The Core i5, i7, and i9 HX-series chips will be unlocked, meaning overclockers will be able to push a mobile chip even farther than they could before; Intel promises desktop-caliber performance in mobile laptops and workstations. That may seem like a tall order, but the new chips will feature as many as 16-cores/24-threads, PCIe 5.0 x16 and up to 128GB DDR5 RAM support, as well as 55W of base power to the silicon. So desktop performance is definitely possible -- if unlikely.
"With the new core architecture and higher power limits of 12th Gen Intel Core HX processors, we’re enabling content creators to tackle the most demanding work flows like never before," Chris Walker, Intel corporate vice president and general manager of Mobility Client Platforms, said in a press release.
The new HX-series chips are marketed towards both creative and technical professionals as well as PC gamers, all of whom will be able to take advantage of more and faster processing cores, the next-gen memory, and PCIe 5.0 components like SSDs.

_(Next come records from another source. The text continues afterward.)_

Computed values

cubic NbO in Pm-3m, no. 221 by PBEsol → cell volume per atom 12.3 A^3/atom [experiment: volume = 12.44 Å³/atom (diffraction)]
rhombohedral Ba2PtGa(11-20) surface in R3m, no. 160, 6.7 Å film by r2SCAN → DOS within ~0.2 eV of E_F 1.069 states/eV per atom
tetragonal SrCaSb(100) surface in I4/mmm, no. 139, 12.1 Å film by r2SCAN → surface formation energy 0.74 J/m^2
tetragonal Ti2Ge(001) surface in I4/mmm, no. 139, 21.4 Å film by LDA → WF 3.92 eV
Cu2ZnO3 in Pmmn, (100) surface, 7.8 Å film by r²SCAN+rVV10 → electron affinity (EA) 4.57 eV
orthorhombic MgPd6Ag5 in Cmmm, no. 65 by PBEsol (remark: without LO-TO splitting) → highest phonon wavenumber at q = 0 (without LO–TO splitting) 253 cm-1
tetragonal Sc5NiAg4 in P4/mmm, no. 123 by PET-OMat-S (machine-learned potential) → cell volume per atom 19.4 A^3/atom
orthorhombic Pb5S2Se3(001) surface in Immm, no. 71, 10.6 Å film by HSE06 → ⟨d_NN⟩ 2.897 Å, separation of the film's two opposite outermost atomic planes 8.484 Å, smallest interatomic separation 2.826 Å
wolframite-type NiMoO4 by PBEsol (remark: not the ground state) → highest spin moment of any atom 1.476 Bohr magnetons [experiment: NiMoO4 (C2/m): ordered moment = 1.62 μB (for Ni, 1.5 K, neutron powder diffraction)]
La3Ga3Ge in Imm2, (010) surface, 8.8 Å film by HSE06 → theoretical band-gap energy 0.00 eV
Ni7Cu2 in P-62m by PBEsol+DMFT → theoretical band-gap energy 0.00 eV
monoclinic Ga2Al3N5(010) surface in C2/m, no. 12, 8.2 Å film by HSE06 → theoretical minimum direct band gap 3.453 eV [experiment: Al0.6Ga0.4N (alloy, wurtzite, P63mc): band gap = 4.72 eV (film, 295 K, optical transmission)]
IrPtSn4 in P4/mmm, (101) surface, 14.8 Å film by r2SCAN → WF 4.38 eV
MnP-type NiGe by rev-vdW-DF2 (remark: doubtful: it includes the strain energy of another functional's geometry) → formation enthalpy -0.32 eV atom⁻¹
tetragonal Ba2SrMg(110) surface in P4mm, no. 99, 12.0 Å film by BEEF-vdW → WF 2.67 eV
Na2Pb2S3 in C2/m by DD-r²SCANH+SOC → theoretical band-gap energy 1.98 eV
tetragonal CsZn4P3 in P4/mmm, no. 123, bismuth-on-zinc substitution, 1 in 16 by r2SCAN → unit-cell edge length a 4.185 Å, lattice parameter c 10.25 Å, average bond length at the dopant site (4 nearest neighbors) 2.731 Å, volumetric strain based on volume per atom 4.646 %
FeCo5, film, in (010) orientation,, about 10 Å thick by PBEsol+DMFT → largest screened d-shell local moment in the paramagnetic phase 1.763 Bohr magnetons, largest instantaneous d-shell magnetic moment 2.355 Bohr magnetons
triclinic InGaB2As3Sb in P1, no. 1 by OFR2 → reflectance (589 nm) 40.71 %, real part of the complex refractive index at 589 nm 4.337, optical extinction coefficient at a wavelength of 589 nm 0.881, real part of the complex refractive index at 193 nm 1.161, optical extinction coefficient at a wavelength of 193 nm 2.640
tetragonal Pd5InGe in P4/mmm, no. 123, gold-on-palladium substitution (12-fold site), 1 in 20 by r2SCAN → unit-cell edge length a 4.030 Å, lattice parameter c 6.984 Å, average bond length at the dopant site (12 nearest neighbors) 2.863 Å, volumetric strain based on volume per atom 0.589 %
orthorhombic Hf2ZrTaSi2 in Fmm2, no. 42 by r²SCAN+SOC (remark: doubtful: it includes the strain energy of another functional's geometry) → formation enthalpy -0.75 eV atom⁻¹
tetragonal ScMo2In4 in I4/mmm, no. 139 by HSE06 → cell volume per atom 19.9 A^3/atom
KNa2P in Fm-3m, (110) surface, 5.1 Å film by SCAN+rVV10 → theoretical minimum direct band gap 0.350 eV
tetragonal YLuCl2F4 in I4/mmm, no. 139 by PBEsol → electron band mass 1.00 m0
orthorhombic In5GaAs4Sb2 in Pmm2, no. 25, aluminum-on-indium substitution (site 1 of 5), 1 in 10 by r²SCAN+rVV10 → energy of substitution -0.36 eV
rhombohedral KClF2 in R-3m, no. 166, bromine-on-chlorine substitution, 1 in 8 by DD-r²SCANH → theoretical largest gap near E_F 8.133 eV, theoretical energy separation between the highest filled and lowest empty states 8.133 eV
rhombohedral V2CS2 in R-3m, no. 166, arsenic-on-sulfur substitution, 1 in 14 by HSE06+D3(BJ) → DOS within ~0.4 eV of E_F 0.245 states/eV per atom
monoclinic Sc2Mo2C3(001) surface in C2/m, no. 12, 5.2 Å film by LDA → WF 4.16 eV
tetragonal Ti4Nb4Rh in I4/mmm, no. 139 by rev-vdW-DF2 → DOS within ~0.2 eV of E_F 1.527 states/eV per atom
tetragonal HoAu2(001) surface in I4/mmm, no. 139, 9.0 Å film by HSE06 → WF 4.68 eV
rhombohedral Zr2C(11-20) surface in R-3m, no. 166, 8.3 Å film by HSE06 → WF 3.00 eV
2H-Ag, lead on a lattice site, 1 in 36 by PBEsol (remark: doubtful) → energy of substitution 0.05 eV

Simulation summary

ZrCl4 adsorbed on α-cristobalite SiO2(101) with 4.9 Si-CH3 per nm², coverage 0.61 per nm², intact
functional: RPBE-D3//r2SCAN+rVV10
remark: not checked against measurements
adsorption energy (negative if bound): -0.37 eV

surface dissociation step CNH* + * → CN* + H* on Al/Rh-terminated RhAl(110)
functional: rev-vdW-DF2
remark: not checked against measurements
reaction energy (each species adsorbed separately): -0.12 eV

wurtzite GaN, (0001) film at -2% biaxial strain, single domain
functional: PBEsol
remark: not checked against measurements
piezoelectric constant e33: 0.55 C/m²
piezoelectric constant e31: -0.63 C/m²
piezoelectric constant e15: -0.40 C/m²
piezoelectric constant e31,f of a clamped film: -0.76 C/m²

gaseous Mo(OH), name: hydroxomolybdenum
functional: ωB97M-V without VV10//ωB97X-D3(BJ)
remark: not checked against measurements
mean static electronic polarizability: 10.0 Å³

beta-gallia (C2/m, no. 12), N interstitial, net spin 1 μB at charge 0 and 0 μB at charge -1, in a metastable form at charge 0
functional: DD-r2SCAN
remark: the host also self-traps holes; such values missed their lab check
vertical emission energy if radiative (hole capture at charge -1): 1.79 eV
vertical photoionization energy (hole release from charge 0): 5.12 eV

dissociation of MoF6* into MoF5* and F* on the Si-terminated (112) surface of tetragonal MoSi2 precovered with 16.9 Si/nm², 1.24 nm² cell
functional: rev-vdW-DF2
remark: this method missed its lab check on clean surfaces' barriers; the layer has a lower arrangement that the search missed; the surface itself rearranges; counts from the reactant's rearranged layer; only an estimate, as no saddle converged; further bonds break past the saddle
energy of the transition state relative to the gas-phase reactant: -2.19 eV

diamond cubic Si (Fd-3m), Au on Si's site next to N on Si's site, charge 0, spin 1, about C3v symmetry, nucleus: Au with 3 Si at 2.41 Å, part of the defect and with the most spin
functional: DD-PBE0 on HSE06 geometries
remark: transition-metal guests' couplings missed their lab check; the ground state is unsure; the orbital term is left out, and may be large
isotropic ¹⁹⁷Au hyperfine coupling a: -40.0 MHz
axial ¹⁹⁷Au hyperfine coupling b (A∥ = a + 2b): -10.2 MHz

carborundum (SiC) (P6_3mc, no. 186), double Shockley-type stacking fault (DSSF) with Zhdanov notation (6,2) on (0001), 4H polytype, Zhdanov numbers counted towards the Si face, under 2% tensile biaxial strain in the plane
functional: PBEsol on r2SCAN geometries
step in an electron's potential energy across the fault (going towards the cation face): -0.290 eV

La on Ta's site in amorphous Ta4N5, mean over sites
functional: PBEsol on r2SCAN geometries
remark: not checked against measurements; a learned potential made the glass; some hops differ from the host atom's; only 2 sites gave a value; sites were chosen for an easy hop of the host's atom
binding energy to a neighbouring Ta vacancy (positive if they attract): 0.46 eV
activation energy of the vacancy hop relative to Ta's own (barrier difference less binding): -0.07 eV

freestanding (101)-oriented ZrO2 thin film 8 cation layers thick, cut from the ferroelectric orthorhombic Pca2_1 phase, polar axis c, with 2 × (OH⁻ added on the positive face and H⁺ added on the negative face) per 37 Å² cell
functional: r2SCAN+rVV10
remark: not checked against measurements; it may have no barrier to the lower form; only metastable
change from the bulk in the spacing between cation layers 1 and 2 (counted from the polarization's positive face): -9.9 %
change from the bulk in the spacing between cation layers 2 and 3 (counted from the polarization's positive face): 4.8 %
change from the bulk in the spacing between cation layers 3 and 4 (counted from the polarization's positive face): -6.3 %
change from the bulk in the spacing between cation layers 4 and 5 (counted from the polarization's positive face): 2.4 %
change from the bulk in the spacing between cation layers 5 and 6 (counted from the polarization's positive face): -6.9 %
change from the bulk in the spacing between cation layers 6 and 7 (counted from the polarization's positive face): 4.3 %

beta-trisilicon tetranitride, pair made of a substitutional O impurity at the N site and a substitutional B impurity at the Si site, in its lowest form at each charge
functional: r2SCAN
remark: not checked against measurements
relaxation volume (charge 0): -4.4 Å³
slope of the formation energy with tensile biaxial strain in the (001) plane (charge 0): 17 meV/%
slope of the formation energy with tensile strain under uniaxial stress along [100] (charge 0, minimum over orientations): -45 meV/%
slope of the formation energy with tensile strain under uniaxial stress along [100] (charge 0, maximum over orientations): 77 meV/%

perovskite (SrHfO3)_8 cell with Ga occupying 1 and Ta occupying 1 of the Hf positions, lowest arrangement found, stress-free, space group P-1, pseudocubic axes a ≤ b ≤ c
functional: PBEsol
remark: the same calculation in PBEsol on the r2SCAN+rVV10 structure missed its lab check
optical permittivity along a: 4.50
optical permittivity along b: 4.51
optical permittivity along c: 4.49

Announced at the Intel Vision 2022 event on Tuesday, there's no word yet on pricing or availability, only that the new chips will be available sometime this year.
Analysis: Intel's HX-series chips sure look powerful – and power hungry
The specs on the Intel Core HX-series mobile processors definitely look impressive, and given our experience with Intel's Alder Lake mobile chips so far, we have no doubt that the HX-series will be more or less as powerful as Intel claims.
But there's more to the story: We're very interested in seeing how these new chips handle the problem of battery life. These are mobile chips, after all, and laptops cannot legally have batteries larger than 100WHr.
Intel Alder Lake chips are turning out to be a lot more power-hungry than their 11th-gen predecessors, and given the reality that gaming laptops and mobile workstations are already on the low end of the battery life spectrum, the HX-series chips can't help but push that battery life down even further.
If you are going to be tethered to a wall outlet every time you use your Core HX-series laptop, it really is stretching the definition of what it means to be a "mobile" device. That said, we can't see too many enthusiasts objecting to the tradeoff, so we expect the new HX-series to be a hit when it lands later this year.